Opponents of drug testing stressed that even though the Court has allowed the policy, schools are still free to reject drug testing and instead opt for drug education models that effectively help protect students' health. "Drug education programs that are rooted in trust and mutual respect between students and teachers have the most potential for success," said Marsha Rosenbaum, Director of the Safety First Project for Drug Policy Alliance. "Parents and schools should actively oppose the implementation of drug testing policies that actually erode trust and respect."
Currently, only three percent of the 15,000 school districts nationwide have opted to drug test students.
In their earlier statement to the court, drug testing opponents argued that "adult decision makers-parents, doctors, school boards, and courts-have a special obligation to promote policies that realistically promise to help young people-and to resist measures, however well-intentioned, that are inconsistent with that objective."

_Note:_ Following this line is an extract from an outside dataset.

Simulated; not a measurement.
{"formula": "NiPd4Au2", "space_group": "Cmmm", "property": "relaxed structure and formation energy", "method": {"name": "r²SCAN", "program": "dft", "known_error": "On magnetic metals in our tests, it missed measured formation enthalpies by 0.08 eV per atom and volumes by 2% on average. Its competing phases and elements may have used any of our builds. Put on one zero, their energies agreed within 0.13 meV per atom in nine of ten, but about one magnetic run in fifty ended in another state."}, "notes": ["A learned potential took the relaxation's first steps, and DFT finished it. No distortion of lower symmetry was looked for, except any that an order of spins or orbitals brings, so the crystal may be unstable against one.", "The values with spin–orbit coupling rest on a further run, with no atom moved and the spins started along c. All the others leave it out.", "The hull is built from a list of measured and predicted phases of these elements, in the same method. Most of those were relaxed by a learned potential and then loosely by DFT, which in a few left the potential's cell as it was.", "In our tests the cohesive energies of 22 transition metals missed by 0.4 eV per atom on average, and a compound carries its elements' errors in proportion.", "The states at the Fermi level are averaged over about 0.1 eV.", "A label such as Pd1 counts that element's sites, in the structure's order.", "The formation energy is relative to ferromagnetic fcc Ni, fcc Pd (ferromagnetic in r²SCAN, unlike the real metal; the moments lower that metal by about 10 meV per Pd atom) and fcc Au.", "Our list of phases has no other structure of this formula, so none was compared.", "r²SCAN can give a metal moments that are too large, or that the real one lacks, and can choose the wrong order."], "caution": "Some of these results are doubtful; see the notes after them.", "values": {"formation_energy_eV_per_atom": -0.027, "energy_above_hull_meV_per_atom": 45, "cohesive_energy_eV_per_atom": 4.01, "band_gap_eV": 0.0, "states_at_fermi_level_per_eV_per_atom": 0.6, "unenhanced_sommerfeld_coefficient_mJ_per_K2_per_mol_of_atoms": 1.42, "density_g_per_cm3": 13.62, "volume_Å3_per_atom": 15.3, "magnetic_order": "antiferromagnetic", "kind_of_order_is_decided_in_this_method": false, "net_moment_μB_per_formula_unit": 0.0, "formation_energy_with_spin_orbit_eV_per_atom": -0.029, "band_gap_with_spin_orbit_eV": 0.0, "states_at_fermi_level_with_spin_orbit_per_eV_per_atom": 0.61, "dimensions_of_bonding": 3, "is_polar": false, "nearest_neighbours_Å": {"Ni–Pd": 2.57, "Au–Au": 2.77, "Pd–Pd": 2.77}, "neighbours": {"Ni": "8 Pd at 2.57 Å and 4 Ni (2 at 2.77 and 2 at 2.79 Å) [cuboctahedron]", "Pd1": "8 Pd (2 at 2.77 and 6 at 2.79 Å) and 4 Au at 2.85 Å [cuboctahedron]", "Pd2": "4 Ni at 2.57 Å and 8 Pd (2 at 2.77 and 6 at 2.79 Å) [cuboctahedron]", "Au": "6 Au (2 at 2.77, 2 at 2.79 and 2 at 2.83 Å) and 4 Pd at 2.85 Å"}, "lowest_mixture_of_other_formulas": [{"formula": "PdAu", "space_group": "I4_1/amd", "share_of_atoms": 0.571, "formation_energy_eV_per_atom": -0.111, "structure_is_from": "our own calculations"}, {"formula": "NiPd3", "space_group": "P4/mmm", "share_of_atoms": 0.381, "formation_energy_eV_per_atom": -0.023, "structure_is_by_analogy": true}, {"formula": "Ni", "share_of_atoms": 0.048}], "energy_above_that_mixture_meV_per_atom": 45}, "structure": {"cell": {"a": 2.79, "b": 27.7, "c": 2.772}, "sites": [["Ni", "2a", 0, 0, 0], ["Pd", "4i", 0, 0.131, 0], ["Pd", "4j", 0, 0.4404, 0.5], ["Au", "4j", 0, 0.2944, 0.5]], "relaxed_in": "r²SCAN", "before_relaxation": {"source": "a calculated one from the Alexandria database", "space_group": "Cmmm", "cell": {"a": 2.807, "b": 28.224, "c": 2.796}, "sites": [["Ni", "2a", 0, 0, 0], ["Pd", "4i", 0, 0.1312, 0], ["Pd", "4j", 0, 0.44, 0.5], ["Au", "4j", 0, 0.2943, 0.5]]}}, "notes_on_the_results": {"notes": ["The magnetic order is undecided, since the lowest states are too close to rank with confidence."]}, "run_times": {"relaxation_and_ground_state": ["The learned potential PET-OMat, first guess at the structure, which DFT may not use (7 atoms): 9 s on 4 vCPUs (AMD EPYC).", "r²SCAN single point, 9 runs (7 atoms): from 11 s (112 k-points, spin-polarised) to 27 s (600 k-points, spin-polarised, light settings) on 4 vCPUs (AMD EPYC), summing to 3.0 min.", "r²SCAN single point, 8 runs (spin-polarised): from 14 s (7 atoms, 1,120 k-points, light settings) to 2.0 min (28 atoms, 280 k-points, light settings) on 16 vCPUs (AMD EPYC), summing to 5.5 min.", "r²SCAN relaxation, 3 runs (spin-polarised): from 12 s (7 atoms, 360 k-points, 5 steps) to 36 s (14 atoms, 396 k-points, 4 steps) on 16 vCPUs (AMD EPYC), summing to 74 s.", "r²SCAN single point, 2 runs (14 atoms, spin-polarised, light settings): 24 s (240 k-points) and 35 s (315 k-points) on 16 vCPUs (AMD EPYC).", "r²SCAN single point with band energies (14 atoms, 396 k-points, bands at 225 k-points, spin-polarised): 50 s on 16 vCPUs (AMD EPYC).", "r²SCAN single point with density of states (14 atoms, 126 k-points, 1,008-point k-mesh for the density of states, spin-polarised): 36 s on 16 vCPUs (AMD EPYC).", "r²SCAN+SOC single point with density of states (14 atoms, 126 k-points, 1,008-point k-mesh for the density of states): 2.1 min on 16 vCPUs (AMD EPYC).", "Together these used 3.2 vCPU-hours."]}}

The lower court supported the students, holding that "we do not believe that voluntary participation in an activity...;should reduce a student's expectation of privacy in his or her body." The school district appealed this decision to the Supreme Court.
In the case that was decided -Board of Education of Pottawatomie County v. Earls-students from a school in Tecumseh, Oklahoma challenged the constitutionality of a school-wide drug testing policy that served as a prerequisite to student involvement in any non-athletic extracurricular activity. The school intended to bar students from activities like Quiz bowl, Future Homemakers of America, chess club and choir if they refused to consent to a drug test. Students Lindsay Earls and Daniel James, concerned about jeopardizing their college admissions prospects if they refused to consent to a drug test, decided to challenge the school's policy.
Parents from the Tecumseh, Oklahoma school opposed the drug testing policy, noting that drug testing creates an atmosphere of distrust and disrespect at school, and that it usurps parents' authority to make decisions about how their children are raised.